With overwhelming debt loads, it’s no wonder why Canadians are feeling financially stuck. Many of them cannot pay off their debts, increasing the number of bankruptcies and consumer proposals.
To better understand this financial predicament and help anyone in the same situation, we’re highlighting the three reasons why Canadians stay stuck in debt.
High-Cost of Living
Canada is a developed country, and it can be quite costly to live here depending on the specific city.
For instance, the household costs, such as housing, food, utilities and transportation, can use up half of a Canadian’s take-home pay. It should also be noted that housing and utilities are the most expensive, whether one is renting or paying a mortgage.
For every dollar that they earn, Canadians generally owe $1.77. Such a debt continues to grow with the cost of food, fuel and house prices also rising. Thus, it’s not surprising why many are having a hard time paying off their debts. With over half of Canadians living paycheque to paycheque and one-fourth have debt loads, many face a debt trap.
Based on a survey, 47% feel incapable of covering basic living expenses without taking on more debt. The cost of living in Canada is indeed high, and it’s so easy to find yourself in debt if you’re not financially prepared, which is what happened to nearly half of Canadians.
Easy Access To Credit
Some 40 central banks had done interest-rate cuts since the Great Recession a decade ago, and the Bank of Canada is one of them. From then on, Canada has record-low interest rates, which have been extended to this day by banks and online lenders like CreditNinja. Its driving force is to reach the country’s full employment and achieve the inflation target.
With lower interest rates, borrowing becomes more accessible for Canadians. The amount of interest for the overnight rate that plunged to 0.25 percent makes mortgages and other loans more affordable. Although easy access to credit and low-interest rates are beneficial, they could bring more harm than good to one’s finances.
For Canadians with outstanding debt loads and are struggling to make ends meet, additional credit would be detrimental. A low-interest rate could accumulate if they are not able to make monthly payments on time. Their debt load only continues to inch higher, making it harder for them to get out of debt.
Lack of Financial Literacy
The high cost of living and easy access to credit is probably the after-effects of the root of the problem. If people know how to manage their finances, taking on the debt would have been useful. But the problem is, many Canadians lack the basic knowledge and skill to make informed financial decisions.
Although 70 percent of them claimed to be financially knowledgeable, their financial habits revealed a much different story. They have even more debts than those who admit their financial literacy is lacking. Without knowing how to make budget and track expenses, anyone could accumulate debts easily.

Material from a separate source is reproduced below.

Q: What does HSE06 give for Al on Ga's site next to a vacancy of Ga in wurtzite GaN (P63mc) (charge -1, spin 1, about C1 symmetry, nucleus: Ga with 4 N at 1.92 to 1.95 Å, 1.93 Å from the atom with the most spin) (remark: the isotropic part lacks core polarization)?
A: The principal value of A(⁶⁹Ga) closest to zero is -45.0 MHz, the intermediate-magnitude principal value of the ⁶⁹Ga hyperfine tensor is -48.7 MHz and the principal value of A(⁶⁹Ga) with the greatest magnitude is -50.2 MHz.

The lack of financial literacy often pulls people into unmanageable debts on credit cards, lines of credit, and other loan opportunities. In fact, nearly half of credit-constrained Canadians have acquired multiple loans to make ends meet. But unfortunately, they don’t have adequate knowledge of the cost and consequences before taking such financial obligations.
How To Get Out of Debt?
If you’re living in Canada or wherever part of the world and struggling with an unmanageable debt situation, you are not alone. Many people have been in the same financial dilemma, but they were able to overcome it. Knowing that you’re having difficulty paying down your debts is the first step, and there is help available if you need it.
Budgeting and cutting down unnecessary expenses are the most practical thing you can do to alleviate the situation. However, it might be more difficult to do on your own when you have bad spending habits. You would need a concrete plan to clear up your debts. In this case, it would be best to go to a credit counsellor.

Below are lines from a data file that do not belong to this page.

{"formula": "dissociative electron capture by gaseous SiCl(NCO) to give Si(NCO)⁻ and atomic chlorine", "xc": "PBE0-D3(BJ)//ωB97X-D3(BJ)", "remark": "not checked against measurements", "Eth (thermochemical, 0 K) [eV]": 3.04}
{"formula": "clean copper (111) surface", "case": "ordered monolayer of the thiol C7H8S (R-SH → RS* + ½ H2, R = benzyl), 3.64 molecules/nm², 1 per cell", "xc": "optB88-vdW on rev-vdW-DF2 geometries", "remark": "not checked against measurements; noisy by about 0.05 eV", "substrate work function before coating [eV]": 5.08}
{"formula": "NF3 adsorbed on bare Mo(110)", "case": "coverage 0.89 per nm², reacted: split into N (on Mo) and 3 × F (on Mo), 3 F-N bonds opened", "xc": "rev-vdW-DF2", "remark": "the same calculation in r2SCAN+rVV10 missed its lab check; other products may be lower", "adsorption energy of the reacted state relative to the gas-phase molecule (negative if exothermic) [eV]": -11.91}
{"formula": "Li2Ta3N5", "sg": "C2/m", "case": "r2SCAN structure, axes b < c < a", "xc": "HSE06", "resistivity × mean free path (constant MFP, based on direction-averaged conductivity) [×10⁻¹⁶ Ω m²]": 23.0}
{"formula": "extra Li atom in organosilicate glass (SiCOH) whose bridges are one-quarter CH₂", "case": "charge +1, Fermi level at the gap centre, ⟨lowest-energy site⟩ averaged over the simulation cells", "xc": "r2SCAN+rVV10 on r2SCAN geometries", "remark": "not checked against measurements; the glass is a bond-switching model", "E_sol (ref. bulk Li) [eV]": -1.19, "E_sol (ref. free Li atom) [eV]": -2.81}
{"formula": "non-crystalline In-Zn oxide of metal composition In:Zn = 1:3", "case": "O atom (bonded to 1 In and 4 Zn; 2.58 Å from the defect) at an O vacancy holding one H (charge -1; as H on metal; the missing O was bonded to 2 In and 2 Zn; nearest metals Zn at 1.8 Å, In at 2.0 Å, In at 2.3 Å, Zn at 2.4 Å and Zn at 3.3 Å)", "xc": "LAK on r2SCAN geometries", "remark": "such values missed their lab check; a learned potential made the glass; it may ionize in a larger cell; metals trap two of the electrons, and in HSE06 such forms are almost never as stable as charge +1", "¹⁷O NMR quadrupolar coupling parameter C_Q [MHz]": -1.82}
{"formula": "gaseous Cu(O2CH)", "case": "name: (formato)copper", "xc": "B2GP-PLYP-D3(BJ)//ωB97X-D3(BJ)", "remark": "not checked against measurements", "vertical electron affinity [eV]": 0.89, "adiabatic electron affinity EA_ad (anion undergoes rearrangement) [eV]": 1.22, "vertical detachment energy of the rearranged anion [eV]": 1.61}
{"formula": "amorphous In-Ga-Zn oxide (In:Ga:Zn = 1:1:2)", "case": "O atom (bonded to 1 In, 1 Ga and 1 Zn at 1.96 to 2.14 Å), defect-free, quenched sample 3", "xc": "r2SCAN with semicore states", "remark": "such values missed their lab check; a learned potential made the glass", "¹⁷O NMR quadrupolar coupling parameter C_Q [MHz]": 4.50}
{"formula": "an isolated pair of neutral Al and Br atoms", "case": "lowest electronic state found", "xc": "scalar-relativistic r2SCAN", "HOMO level at 1.8 Å separation [eV]": -5.23, "HOMO level at 2 Å separation [eV]": -5.60}
{"formula": "a single Ir adatom at an A step (with a square microfacet), with W in every second site of its edge, of Ir(111)", "xc": "transition-state theory on PBEsol with r2SCAN+rVV10's prefactor", "remark": "the same calculation in r2SCAN+rVV10 missed its lab check on barriers; the added element's arrangement is assumed", "interlayer mass-transport rate per path, hopping mechanism, downward, at 25 °C [s⁻¹]": 68000, "interlayer mass-transport rate per path, hopping mechanism, downward, at 100 °C [s⁻¹]": 2.2e+06, "interlayer mass-transport rate per path, hopping mechanism, downward, at 250 °C [s⁻¹]": 1.2e+08, "interlayer mass-transport rate per path, hopping mechanism, downward, at 400 °C [s⁻¹]": 1e+09}
{"formula": "ZB GaAs", "case": "interstitial tungsten (Wᵢ), neutral point defects, number density 1·10²⁰ cm⁻³", "xc": "r2SCAN + T-matrix and Boltzmann transport", "remark": "this method missed its lab check", "phonon thermal conductivity at 300 K with mean free paths limited to 20 nm by boundary scattering [W/m-K]": 4.61, "phonon thermal conductivity at 300 K with mean free paths limited to 100 nm by boundary scattering [W/m-K]": 7.75, "phonon thermal conductivity at 300 K with mean free paths limited to 1000 nm by boundary scattering [W/m-K]": 11.9}
{"formula": "amorphous WO3 with 4.1 OH per nm² (a model of tungsten's native oxide)", "case": "reaction Hf(OtBu)4 → Hf(OtBu)3* + OtBu* (Hf(OtBu)4 = tetrakis(tert-butoxo)hafnium), 1.46 nm² cell, gas at 10 Pa", "xc": "transition-state theory on optB88-vdW//r2SCAN+rVV10", "remark": "r2SCAN+rVV10 missed its lab check on sticking probabilities; a higher saddle may lie on the way; one patch of a glass that a learned potential made; the product can fall back, so it assumes a further step that takes 1 s; with estimated vibrations", "log10 of the site-normalised net rate (s⁻¹) at 150 °C, parallel reactions not considered": 0.7, "log10 of the site-normalised net rate (s⁻¹) at 250 °C, parallel reactions not considered": -0.5, "log10 of the site-normalised net rate (s⁻¹) at 350 °C, parallel reactions not considered": -3.4, "log10 of the site-normalised net rate (s⁻¹) at 450 °C, parallel reactions not considered": -5.5}
{"formula": "N in place of one Al atom in the top plane of the Al/Ir-terminated IrAl(110) surface", "case": "N relaxes off the site", "xc": "rev-vdW-DF2", "remark": "this method missed its lab check on pure metals; metastable, as the impurity lies lower away from the site", "ΔE_sub (N from NH₃(g) − 3/2 H₂(g), Al to Al(s)) [eV]": 4.52, "energy change on moving the impurity to this site from an equivalent site 4.4 Å below the surface [eV]": -1.44}
{"formula": "amorphous InGaZnO₄", "case": "O atom (bonded to 2 In and 2 Ga at 1.93 to 2.44 Å), no defects, quench #6", "xc": "LAK on r2SCAN geometries", "remark": "such values missed their lab check; a learned potential made the glass", "¹⁷O NMR quadrupolar coupling parameter C_Q [MHz]": 3.44}
{"formula": "thermally driven ALD of Al₃Ta on (110)-oriented, Al-terminated Al₃Ta with the pulse sequence TaF₅ → AlH₃(N(CH₃)₃)", "case": "doses: 10 Pa for 2 s then 100 Pa for 10 s, with 5 s purges", "xc": "a mean-field microkinetic model on optB88-vdW//rev-vdW-DF2 (worse than guessing on published processes)", "remark": "this model missed its lab check; some by-products' volatility is assumed; the cycles deposit an excess of the co-reactant's metal, off the film's composition; the amount may depend on the film's assumed reach; the co-reactant alone keeps depositing its own metal", "net Al growth per cycle at 400 °C [atoms/nm²]": 300000, "net Ta growth per cycle at 400 °C [atoms/nm²]": 10}
{"formula": "the aqueous cleavage of the Si-C bond of SiF3-CH3 (a cluster model of a low-k organosilicate) by OH⁻", "case": "6 further explicit waters, etchant at 1 mol/L, associative path", "xc": "PBE0-D3(BJ)/SMD//B3LYP-D4", "remark": "this method missed its lab check", "free energy of the pre-reaction complex with respect to the isolated reactants at 25 °C [kJ mol⁻¹]": 28.0, "ΔG‡(TS1) vs. separated reactants (Si–O formation + H transfer, 25 °C) [kJ mol⁻¹]": 39.5, "Gibbs free energy of the intermediate (adduct) relative to the separated reactants at 25 °C [kJ mol⁻¹]": -38.7, "Gibbs energy of the second transition state relative to the separated reactants (Si-O forms, Si-C breaks and H transfer, 25 °C) [kJ/mol]": 96.3, "Gibbs free energy of the product complex relative to the separated reactants at 25 °C [kJ mol⁻¹]": -133.2}
{"formula": "bare (111)-oriented Cu₂O surface", "case": "ordered monolayer of the carboxylic acid C13H10O2 (R-COOH → RCOO* + H*, R = biphenyl-4-yl, H* on a surface anion), 3.23 molecules/nm², 1 per cell", "xc": "r2SCAN+rVV10 on rev-vdW-DF2 geometries", "remark": "this kind of calculation missed its lab check; such changes were mostly too negative; a non-stoichiometric surface may be more stable; protons moved, so the layer isn't quite the equation's product; includes a rearrangement of the surface", "coating-induced work function change Δφ from the vacuum level shift under flat-band conditions [eV]": -1.61}
{"formula": "the reaction (CH3)2NNH2* → CH3N(CH2)NH2* + H* on W(110)", "xc": "harmonic transition-state theory on RPBE//rev-vdW-DF2", "log10 of the forward rate coefficient in s⁻¹ at 200 °C": 7.5, "log10 of the forward rate coefficient in s⁻¹ at 300 °C": 8.4, "log10 of the forward rate coefficient in s⁻¹ at 400 °C": 9.0, "log10 of the site-normalized backward rate constant in s⁻¹ at unit coverages, 300 °C": 1.6, "log10 of the reactive uptake coefficient per gas-surface collision at T = 300 °C": -3.9}
{"formula": "titanium-doped ZrO₂ in the polar Pca2_1 phase, Ti on 6.25% of cation sites", "case": "(001) film, -3% biaxial strain, one Zr₃₀Ti₂O₆₄ SQS", "xc": "r2SCAN+rVV10", "mean Born dynamical charge of Ti [e]": 5.25, "mean Born dynamical charge of Zr [e]": 5.40, "mean Born dynamical charge of O [e]": -2.70}
{"formula": "ferroelectric LiNbO₃", "sg": "R3c, No. 161", "case": "chromium incorporated on the lithium sublattice (Cr_Li)", "xc": "r2SCAN", "remark": "this charge state isn't settled", "Bader charge of the Cr atom in charge state +1 [e]": 1.80}
{"formula": "non-crystalline In-Ga oxide of metal composition In:Ga = 3:1", "case": "O atom (neighbours Ga at 1.83 Å (which has 4 O), In at 2.12 Å (5 O), In at 2.14 Å (6 O); 3.62 Å from the defect) at an O vacancy (charge 0; the missing O was bonded to 2 In and 1 Ga; nearest metals Ga at 1.6 Å, In at 2.0 Å, In at 2.6 Å, In at 2.9 Å and In at 3.7 Å)", "xc": "LAK on r2SCAN geometries", "remark": "such values missed their lab check; a learned potential made the glass", "¹⁷O NMR quadrupolar coupling parameter C_Q [MHz]": 5.20, "quadrupole asymmetry parameter η": 0.37}
{"formula": "ordered Ge₀.₂₅Si₀.₇₅", "sg": "P4̄m2, No. 115", "case": "iodine incorporated on the germanium sublattice (I_Ge), ordered alloy", "xc": "DD-RSH-CAM", "remark": "a charge may not be stable; this method missed its lab check", "maximum stable charge state, q_max [e]": 2}
{"formula": "2H-MoS₂", "case": "interstitial fluorine (Fᵢ)", "xc": "DD-RSH-CAM", "remark": "a lower state may be missing; this method missed its lab check", "maximum stable charge state, q_max [e]": 1, "lowest charge state that is stable [e]": -1}
{"formula": "a-Al₂O₃ slab with 7.2 surface OH per nm²", "case": "bis(cyclopentadienyl)dihydridomolybdenum adsorbed on a full inhibitor layer of acetic acid (bound by AcOH + OH* → C2H3O2* + H2O; 5.4 per nm²), 1.11 nm² periodic slab model", "xc": "r2SCAN+rVV10", "remark": "not checked against measurements; one patch of a glass that a learned potential made; the reference layer relaxed to a lower form; the slab has a lower form", "energy change on adsorption of the intact molecule (negative if bound) [eV]": -0.64}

Credit counselling agencies usually can offer free advice no matter what your financial situation is. They evaluate your debts, budget, and credit and then help you develop the best plan to get out of debts. If you can’t pay off your balance on your own, they can also help you enroll in a debt management program (DMP).

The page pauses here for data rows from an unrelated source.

Q: What does r²SCAN give for Li2CuTaSe4 (space group P-42m)?
A: The incompressibility is 15 GPa.

Task: estimate the r²SCAN result for CoNiSi4 (space group I4_1/amd).
Answer: formation energy from the elements -0.42 eV atom⁻¹

Q: What does r2SCAN+D4 give for Li2Ag4Te3 (space group P-3m1)?
A: The total magnetic moment per atom is 0.00 μ_B/atom.

Task: estimate the rev-vdW-DF2 result for OF (space group C2).
Answer: formation energy from the elements -0.21 eV atom⁻¹

Q: What does r²SCAN give for the (111) surface of Fe2NiSi (space group Fm-3m)?
A: The γ_surf is 1.50 J m-2.

Q: What does r2SCAN, from the Fermi surface give for MgAu4Zn3 (space group Im-3m)?
A: The mean plasma energy ħω_p is 8.84 eV.

Task: estimate the r2SCAN+U result for Mn2PdO6 (space group P-31m).
Answer: V/N 9.5 A^3/atom

Task: estimate the r²SCAN result for V5ReH3 (space group Cm).
Answer: formation energy from the elements -0.24 eV atom⁻¹

Task: estimate the r2SCAN+U result for ZnMnIn4O8 (space group F-43m).
Answer: shear modulus of elasticity 59 GPa and tensile modulus 157 GPa

Task: estimate the r2SCAN+rVV10 result for CsIn3F6 (space group Fm-3m).
Answer: total magnetic moment per atom 0.00 μ_B/atom

In the lab, Bi3(TeO6)(BO3) (P63) shows a volume of 13.97 Å³/atom (293 K, diffraction).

Debts are not necessarily a bad thing as we need to take out a loan or use a credit card to make essential purchases. But it only becomes unhealthy when you take on more debts that you can comfortably afford. That’s why financial education is important to help you develop a good financial attitude and behavior. When you know how to handle your finances, a high cost of living and easy access to credit would not be a problem.